Go through the records and extract every line with the word "interstitial".

* **EXTRACTED RECORDS**
_ _ _ _ _
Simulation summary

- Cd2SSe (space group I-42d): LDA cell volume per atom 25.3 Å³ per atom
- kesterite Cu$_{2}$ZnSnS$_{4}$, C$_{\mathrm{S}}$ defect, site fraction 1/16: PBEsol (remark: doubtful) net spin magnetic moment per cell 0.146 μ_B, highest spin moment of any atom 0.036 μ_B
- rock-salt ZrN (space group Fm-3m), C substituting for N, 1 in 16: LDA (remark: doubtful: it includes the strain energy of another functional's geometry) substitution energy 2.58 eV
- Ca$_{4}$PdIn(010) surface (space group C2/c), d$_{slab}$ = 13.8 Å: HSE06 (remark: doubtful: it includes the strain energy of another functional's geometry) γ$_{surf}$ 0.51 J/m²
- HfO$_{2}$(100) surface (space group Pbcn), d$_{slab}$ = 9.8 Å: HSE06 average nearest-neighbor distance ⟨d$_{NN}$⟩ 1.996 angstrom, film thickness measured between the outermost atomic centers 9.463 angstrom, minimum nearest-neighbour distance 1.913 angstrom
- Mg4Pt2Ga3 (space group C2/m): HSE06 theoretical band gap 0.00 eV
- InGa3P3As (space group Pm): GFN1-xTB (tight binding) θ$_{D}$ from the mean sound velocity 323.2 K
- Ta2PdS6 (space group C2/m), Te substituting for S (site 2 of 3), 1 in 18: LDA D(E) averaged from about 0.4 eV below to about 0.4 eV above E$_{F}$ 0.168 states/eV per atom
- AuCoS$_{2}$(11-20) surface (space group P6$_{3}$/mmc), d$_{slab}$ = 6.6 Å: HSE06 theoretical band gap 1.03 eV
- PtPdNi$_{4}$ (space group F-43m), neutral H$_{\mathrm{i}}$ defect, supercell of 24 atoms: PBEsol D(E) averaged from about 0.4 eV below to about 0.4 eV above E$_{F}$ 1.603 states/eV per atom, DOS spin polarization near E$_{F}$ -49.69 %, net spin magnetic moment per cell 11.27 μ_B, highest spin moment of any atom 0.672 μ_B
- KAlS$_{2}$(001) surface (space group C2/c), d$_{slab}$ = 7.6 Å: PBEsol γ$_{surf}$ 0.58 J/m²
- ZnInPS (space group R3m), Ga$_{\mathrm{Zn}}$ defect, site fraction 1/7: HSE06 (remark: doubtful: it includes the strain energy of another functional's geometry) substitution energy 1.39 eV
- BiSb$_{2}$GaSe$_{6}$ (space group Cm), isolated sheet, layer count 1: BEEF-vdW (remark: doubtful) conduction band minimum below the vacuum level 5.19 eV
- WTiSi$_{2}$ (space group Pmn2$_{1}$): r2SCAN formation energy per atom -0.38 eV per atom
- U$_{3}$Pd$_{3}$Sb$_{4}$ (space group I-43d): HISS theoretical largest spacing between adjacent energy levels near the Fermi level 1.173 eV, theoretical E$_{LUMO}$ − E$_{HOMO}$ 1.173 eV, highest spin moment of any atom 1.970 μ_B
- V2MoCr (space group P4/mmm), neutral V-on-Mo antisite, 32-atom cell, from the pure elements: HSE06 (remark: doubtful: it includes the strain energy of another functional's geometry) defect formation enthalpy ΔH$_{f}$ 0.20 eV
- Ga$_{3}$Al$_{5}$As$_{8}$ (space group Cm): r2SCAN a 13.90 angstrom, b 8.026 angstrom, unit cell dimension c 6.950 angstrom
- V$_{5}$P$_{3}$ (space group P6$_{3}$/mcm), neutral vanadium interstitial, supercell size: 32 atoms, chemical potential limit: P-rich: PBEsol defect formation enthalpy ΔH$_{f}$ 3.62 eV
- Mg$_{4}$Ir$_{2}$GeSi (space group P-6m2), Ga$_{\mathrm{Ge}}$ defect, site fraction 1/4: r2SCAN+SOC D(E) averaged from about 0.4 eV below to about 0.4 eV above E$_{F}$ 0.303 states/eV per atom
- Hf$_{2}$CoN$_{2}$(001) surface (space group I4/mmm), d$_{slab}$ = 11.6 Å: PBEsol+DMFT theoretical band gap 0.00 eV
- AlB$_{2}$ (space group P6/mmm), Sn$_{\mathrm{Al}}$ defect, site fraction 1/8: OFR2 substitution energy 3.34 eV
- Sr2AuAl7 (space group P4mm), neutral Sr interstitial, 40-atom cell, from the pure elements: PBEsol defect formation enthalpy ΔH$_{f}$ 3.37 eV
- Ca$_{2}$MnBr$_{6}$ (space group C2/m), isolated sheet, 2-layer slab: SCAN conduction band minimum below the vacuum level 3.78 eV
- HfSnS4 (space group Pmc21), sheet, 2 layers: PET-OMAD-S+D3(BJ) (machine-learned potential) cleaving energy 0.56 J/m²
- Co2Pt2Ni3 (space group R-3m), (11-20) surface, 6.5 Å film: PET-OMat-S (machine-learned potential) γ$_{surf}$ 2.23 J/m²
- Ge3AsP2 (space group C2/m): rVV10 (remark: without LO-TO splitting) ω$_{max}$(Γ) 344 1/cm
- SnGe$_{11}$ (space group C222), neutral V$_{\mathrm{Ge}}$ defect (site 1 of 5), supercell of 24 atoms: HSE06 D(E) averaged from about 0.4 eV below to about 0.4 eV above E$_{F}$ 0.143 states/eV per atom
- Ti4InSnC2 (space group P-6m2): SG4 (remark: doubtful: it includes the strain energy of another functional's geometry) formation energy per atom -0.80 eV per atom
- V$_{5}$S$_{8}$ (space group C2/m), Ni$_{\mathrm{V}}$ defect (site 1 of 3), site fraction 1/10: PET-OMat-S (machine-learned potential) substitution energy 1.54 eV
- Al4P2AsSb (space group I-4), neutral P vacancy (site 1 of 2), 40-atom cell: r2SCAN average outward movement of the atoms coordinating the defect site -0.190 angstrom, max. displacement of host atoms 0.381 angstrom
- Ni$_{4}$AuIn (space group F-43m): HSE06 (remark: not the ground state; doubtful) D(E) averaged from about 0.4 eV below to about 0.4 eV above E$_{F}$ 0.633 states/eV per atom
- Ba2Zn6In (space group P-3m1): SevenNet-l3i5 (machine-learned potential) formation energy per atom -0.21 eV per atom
_ _ _ _ _
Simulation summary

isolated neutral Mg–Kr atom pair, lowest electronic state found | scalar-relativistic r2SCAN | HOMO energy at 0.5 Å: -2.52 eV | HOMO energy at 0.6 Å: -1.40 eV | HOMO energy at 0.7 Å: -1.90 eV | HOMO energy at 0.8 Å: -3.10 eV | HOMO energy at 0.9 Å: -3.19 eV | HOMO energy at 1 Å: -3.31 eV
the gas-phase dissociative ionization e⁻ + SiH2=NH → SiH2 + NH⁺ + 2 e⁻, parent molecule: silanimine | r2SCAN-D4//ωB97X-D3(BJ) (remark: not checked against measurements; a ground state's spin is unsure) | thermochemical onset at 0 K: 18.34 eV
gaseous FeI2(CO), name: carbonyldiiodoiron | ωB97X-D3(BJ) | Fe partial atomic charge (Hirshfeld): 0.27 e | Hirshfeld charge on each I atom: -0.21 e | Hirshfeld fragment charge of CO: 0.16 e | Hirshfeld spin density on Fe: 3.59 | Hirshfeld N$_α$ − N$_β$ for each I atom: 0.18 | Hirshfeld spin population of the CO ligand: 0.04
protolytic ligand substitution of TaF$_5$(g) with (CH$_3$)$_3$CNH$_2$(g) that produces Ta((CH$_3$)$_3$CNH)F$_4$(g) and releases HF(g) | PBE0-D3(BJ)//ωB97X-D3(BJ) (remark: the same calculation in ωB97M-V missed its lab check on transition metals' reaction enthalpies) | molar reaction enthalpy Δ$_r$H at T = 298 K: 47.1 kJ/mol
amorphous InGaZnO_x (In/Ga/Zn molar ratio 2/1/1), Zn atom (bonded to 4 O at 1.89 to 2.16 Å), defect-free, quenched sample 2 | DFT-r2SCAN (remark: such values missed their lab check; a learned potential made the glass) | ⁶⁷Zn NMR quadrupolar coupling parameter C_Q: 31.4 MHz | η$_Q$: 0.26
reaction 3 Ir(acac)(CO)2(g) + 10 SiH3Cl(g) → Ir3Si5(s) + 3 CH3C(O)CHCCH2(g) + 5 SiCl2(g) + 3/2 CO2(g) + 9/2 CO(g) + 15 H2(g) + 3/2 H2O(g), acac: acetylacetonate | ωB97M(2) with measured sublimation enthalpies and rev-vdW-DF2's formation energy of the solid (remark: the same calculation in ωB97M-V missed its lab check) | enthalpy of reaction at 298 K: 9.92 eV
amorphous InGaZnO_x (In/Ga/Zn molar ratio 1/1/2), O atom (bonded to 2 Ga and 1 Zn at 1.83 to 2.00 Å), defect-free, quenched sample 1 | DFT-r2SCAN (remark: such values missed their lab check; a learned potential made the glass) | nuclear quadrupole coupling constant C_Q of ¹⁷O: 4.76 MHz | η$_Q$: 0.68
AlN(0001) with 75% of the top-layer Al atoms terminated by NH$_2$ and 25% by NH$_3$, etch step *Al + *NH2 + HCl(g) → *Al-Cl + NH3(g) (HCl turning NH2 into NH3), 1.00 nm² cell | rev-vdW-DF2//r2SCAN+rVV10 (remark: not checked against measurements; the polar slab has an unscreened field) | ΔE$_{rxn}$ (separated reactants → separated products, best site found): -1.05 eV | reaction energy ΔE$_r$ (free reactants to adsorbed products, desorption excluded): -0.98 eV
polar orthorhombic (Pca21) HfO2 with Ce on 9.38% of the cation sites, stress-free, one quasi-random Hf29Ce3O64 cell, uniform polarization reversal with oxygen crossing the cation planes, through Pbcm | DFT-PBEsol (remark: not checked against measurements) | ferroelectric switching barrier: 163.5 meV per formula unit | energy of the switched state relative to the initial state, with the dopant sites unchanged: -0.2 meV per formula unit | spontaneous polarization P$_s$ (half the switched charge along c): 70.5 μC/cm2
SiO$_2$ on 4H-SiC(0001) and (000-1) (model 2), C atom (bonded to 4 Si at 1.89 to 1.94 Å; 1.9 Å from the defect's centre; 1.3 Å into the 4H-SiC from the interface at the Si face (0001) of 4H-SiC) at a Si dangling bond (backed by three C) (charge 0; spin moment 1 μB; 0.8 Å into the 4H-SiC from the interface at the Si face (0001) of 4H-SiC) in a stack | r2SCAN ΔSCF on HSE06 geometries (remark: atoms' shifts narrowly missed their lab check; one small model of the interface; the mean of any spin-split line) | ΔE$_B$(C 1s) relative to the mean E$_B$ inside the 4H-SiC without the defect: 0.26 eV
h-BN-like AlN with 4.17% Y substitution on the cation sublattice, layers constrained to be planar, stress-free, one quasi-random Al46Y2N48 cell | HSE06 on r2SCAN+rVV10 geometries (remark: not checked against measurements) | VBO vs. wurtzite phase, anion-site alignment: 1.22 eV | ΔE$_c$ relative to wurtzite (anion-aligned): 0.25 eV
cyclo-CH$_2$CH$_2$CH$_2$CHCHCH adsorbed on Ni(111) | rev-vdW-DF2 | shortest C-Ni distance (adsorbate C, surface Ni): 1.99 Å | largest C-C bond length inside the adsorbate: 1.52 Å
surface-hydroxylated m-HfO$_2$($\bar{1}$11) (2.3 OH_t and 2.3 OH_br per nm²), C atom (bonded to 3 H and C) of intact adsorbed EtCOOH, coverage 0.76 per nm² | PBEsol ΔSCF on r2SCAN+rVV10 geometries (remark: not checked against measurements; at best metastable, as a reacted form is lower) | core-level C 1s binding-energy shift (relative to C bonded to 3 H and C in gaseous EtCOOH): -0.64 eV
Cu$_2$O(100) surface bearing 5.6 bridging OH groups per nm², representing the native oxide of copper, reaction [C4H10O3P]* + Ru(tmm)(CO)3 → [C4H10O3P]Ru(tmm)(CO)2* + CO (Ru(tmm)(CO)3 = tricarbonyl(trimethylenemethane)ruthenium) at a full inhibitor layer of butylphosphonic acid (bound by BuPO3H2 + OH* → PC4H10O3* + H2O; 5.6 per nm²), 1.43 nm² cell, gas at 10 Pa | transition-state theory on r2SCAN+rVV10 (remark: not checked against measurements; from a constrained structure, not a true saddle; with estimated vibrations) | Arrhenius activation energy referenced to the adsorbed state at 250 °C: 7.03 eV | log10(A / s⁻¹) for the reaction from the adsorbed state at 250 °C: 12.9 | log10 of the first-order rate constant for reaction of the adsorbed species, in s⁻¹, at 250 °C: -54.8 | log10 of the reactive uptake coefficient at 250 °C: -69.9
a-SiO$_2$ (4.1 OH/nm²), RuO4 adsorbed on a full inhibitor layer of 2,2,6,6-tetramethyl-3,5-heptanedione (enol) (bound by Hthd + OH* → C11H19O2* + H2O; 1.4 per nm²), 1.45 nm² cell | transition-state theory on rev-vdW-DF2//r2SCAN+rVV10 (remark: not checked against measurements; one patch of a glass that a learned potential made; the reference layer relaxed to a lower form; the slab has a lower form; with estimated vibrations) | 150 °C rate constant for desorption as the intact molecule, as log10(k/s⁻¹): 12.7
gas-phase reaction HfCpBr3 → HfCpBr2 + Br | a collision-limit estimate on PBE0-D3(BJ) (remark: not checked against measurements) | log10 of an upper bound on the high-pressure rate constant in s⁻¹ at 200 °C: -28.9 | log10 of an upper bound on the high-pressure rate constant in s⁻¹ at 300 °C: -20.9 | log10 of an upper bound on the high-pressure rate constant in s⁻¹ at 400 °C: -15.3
_ _ _ _ _
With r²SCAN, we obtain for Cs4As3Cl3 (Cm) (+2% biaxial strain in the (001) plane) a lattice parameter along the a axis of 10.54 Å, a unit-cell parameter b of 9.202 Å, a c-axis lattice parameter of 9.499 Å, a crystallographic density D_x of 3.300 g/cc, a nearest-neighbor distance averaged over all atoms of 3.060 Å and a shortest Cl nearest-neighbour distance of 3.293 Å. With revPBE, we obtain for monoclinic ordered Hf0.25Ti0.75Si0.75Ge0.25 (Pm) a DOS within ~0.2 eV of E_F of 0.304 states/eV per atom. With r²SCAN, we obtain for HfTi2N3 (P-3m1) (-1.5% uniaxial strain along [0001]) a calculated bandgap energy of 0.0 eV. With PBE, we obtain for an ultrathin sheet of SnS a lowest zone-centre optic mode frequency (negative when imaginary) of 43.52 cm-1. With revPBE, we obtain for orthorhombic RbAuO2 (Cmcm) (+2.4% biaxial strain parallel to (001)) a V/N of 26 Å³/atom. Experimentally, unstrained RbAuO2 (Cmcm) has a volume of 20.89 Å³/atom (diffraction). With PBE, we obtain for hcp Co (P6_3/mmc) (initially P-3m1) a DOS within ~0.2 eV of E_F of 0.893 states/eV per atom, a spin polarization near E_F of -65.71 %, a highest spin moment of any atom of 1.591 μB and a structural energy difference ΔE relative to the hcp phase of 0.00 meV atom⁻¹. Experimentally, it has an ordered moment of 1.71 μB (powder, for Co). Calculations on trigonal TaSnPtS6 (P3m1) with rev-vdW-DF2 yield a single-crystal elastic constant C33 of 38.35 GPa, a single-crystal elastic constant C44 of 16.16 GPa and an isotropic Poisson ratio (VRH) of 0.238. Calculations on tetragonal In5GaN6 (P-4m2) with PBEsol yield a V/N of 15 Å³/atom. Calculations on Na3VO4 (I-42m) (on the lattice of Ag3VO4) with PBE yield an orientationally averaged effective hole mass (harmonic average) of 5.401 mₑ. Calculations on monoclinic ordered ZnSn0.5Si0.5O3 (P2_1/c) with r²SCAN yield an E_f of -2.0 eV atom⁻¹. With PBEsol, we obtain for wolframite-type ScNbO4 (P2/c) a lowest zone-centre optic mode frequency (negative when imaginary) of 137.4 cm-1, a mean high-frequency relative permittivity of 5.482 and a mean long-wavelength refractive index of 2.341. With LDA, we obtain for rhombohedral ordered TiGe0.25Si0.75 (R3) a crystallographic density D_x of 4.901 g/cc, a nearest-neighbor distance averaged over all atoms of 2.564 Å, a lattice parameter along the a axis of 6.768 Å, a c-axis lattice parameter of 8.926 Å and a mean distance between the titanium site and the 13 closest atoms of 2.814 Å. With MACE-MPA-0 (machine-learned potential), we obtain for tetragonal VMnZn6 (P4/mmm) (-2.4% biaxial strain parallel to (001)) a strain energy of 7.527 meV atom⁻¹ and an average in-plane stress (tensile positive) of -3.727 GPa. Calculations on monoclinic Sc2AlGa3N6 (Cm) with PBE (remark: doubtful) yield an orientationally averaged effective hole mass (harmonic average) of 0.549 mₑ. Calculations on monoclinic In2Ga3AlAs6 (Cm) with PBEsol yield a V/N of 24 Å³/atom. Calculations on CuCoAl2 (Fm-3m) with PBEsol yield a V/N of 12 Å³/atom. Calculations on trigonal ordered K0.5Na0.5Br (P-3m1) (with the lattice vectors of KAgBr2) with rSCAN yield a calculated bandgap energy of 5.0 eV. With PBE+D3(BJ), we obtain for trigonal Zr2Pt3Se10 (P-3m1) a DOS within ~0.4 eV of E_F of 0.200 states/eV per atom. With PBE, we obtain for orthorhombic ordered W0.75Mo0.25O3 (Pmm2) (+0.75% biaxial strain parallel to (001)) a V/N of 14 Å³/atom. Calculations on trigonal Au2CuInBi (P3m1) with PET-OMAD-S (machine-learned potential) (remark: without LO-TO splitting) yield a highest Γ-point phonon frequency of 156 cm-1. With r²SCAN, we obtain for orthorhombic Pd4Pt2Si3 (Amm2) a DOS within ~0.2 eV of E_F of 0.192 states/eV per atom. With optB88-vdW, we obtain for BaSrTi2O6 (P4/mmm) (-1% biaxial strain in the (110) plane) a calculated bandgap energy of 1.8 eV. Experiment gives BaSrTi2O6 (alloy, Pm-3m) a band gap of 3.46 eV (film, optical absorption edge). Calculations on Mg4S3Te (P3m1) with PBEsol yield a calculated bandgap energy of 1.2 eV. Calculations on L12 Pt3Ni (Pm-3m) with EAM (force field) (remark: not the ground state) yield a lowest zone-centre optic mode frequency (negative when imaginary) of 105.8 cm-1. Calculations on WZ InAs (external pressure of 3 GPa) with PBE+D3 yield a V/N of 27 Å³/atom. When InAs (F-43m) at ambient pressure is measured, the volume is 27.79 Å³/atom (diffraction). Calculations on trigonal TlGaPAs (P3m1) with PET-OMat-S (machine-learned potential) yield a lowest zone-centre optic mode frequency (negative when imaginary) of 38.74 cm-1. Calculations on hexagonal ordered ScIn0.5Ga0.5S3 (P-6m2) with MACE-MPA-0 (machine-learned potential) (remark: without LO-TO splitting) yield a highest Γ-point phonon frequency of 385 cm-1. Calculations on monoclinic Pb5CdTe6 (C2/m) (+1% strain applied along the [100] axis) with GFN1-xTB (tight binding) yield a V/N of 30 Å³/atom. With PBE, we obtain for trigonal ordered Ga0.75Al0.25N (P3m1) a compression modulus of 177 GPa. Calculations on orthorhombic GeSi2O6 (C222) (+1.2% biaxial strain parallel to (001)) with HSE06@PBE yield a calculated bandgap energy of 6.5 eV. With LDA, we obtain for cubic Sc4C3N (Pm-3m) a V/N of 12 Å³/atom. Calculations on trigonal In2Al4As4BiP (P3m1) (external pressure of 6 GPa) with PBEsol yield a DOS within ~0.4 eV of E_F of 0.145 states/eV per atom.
_ _ _ _ _
* **OUTPUT OF THE EXERCISE**
- V$_{5}$P$_{3}$ (space group P6$_{3}$/mcm), neutral vanadium interstitial, supercell size: 32 atoms, chemical potential limit: P-rich: PBEsol defect formation enthalpy ΔH$_{f}$ 3.62 eV
- Sr2AuAl7 (space group P4mm), neutral Sr interstitial, 40-atom cell, from the pure elements: PBEsol defect formation enthalpy ΔH$_{f}$ 3.37 eV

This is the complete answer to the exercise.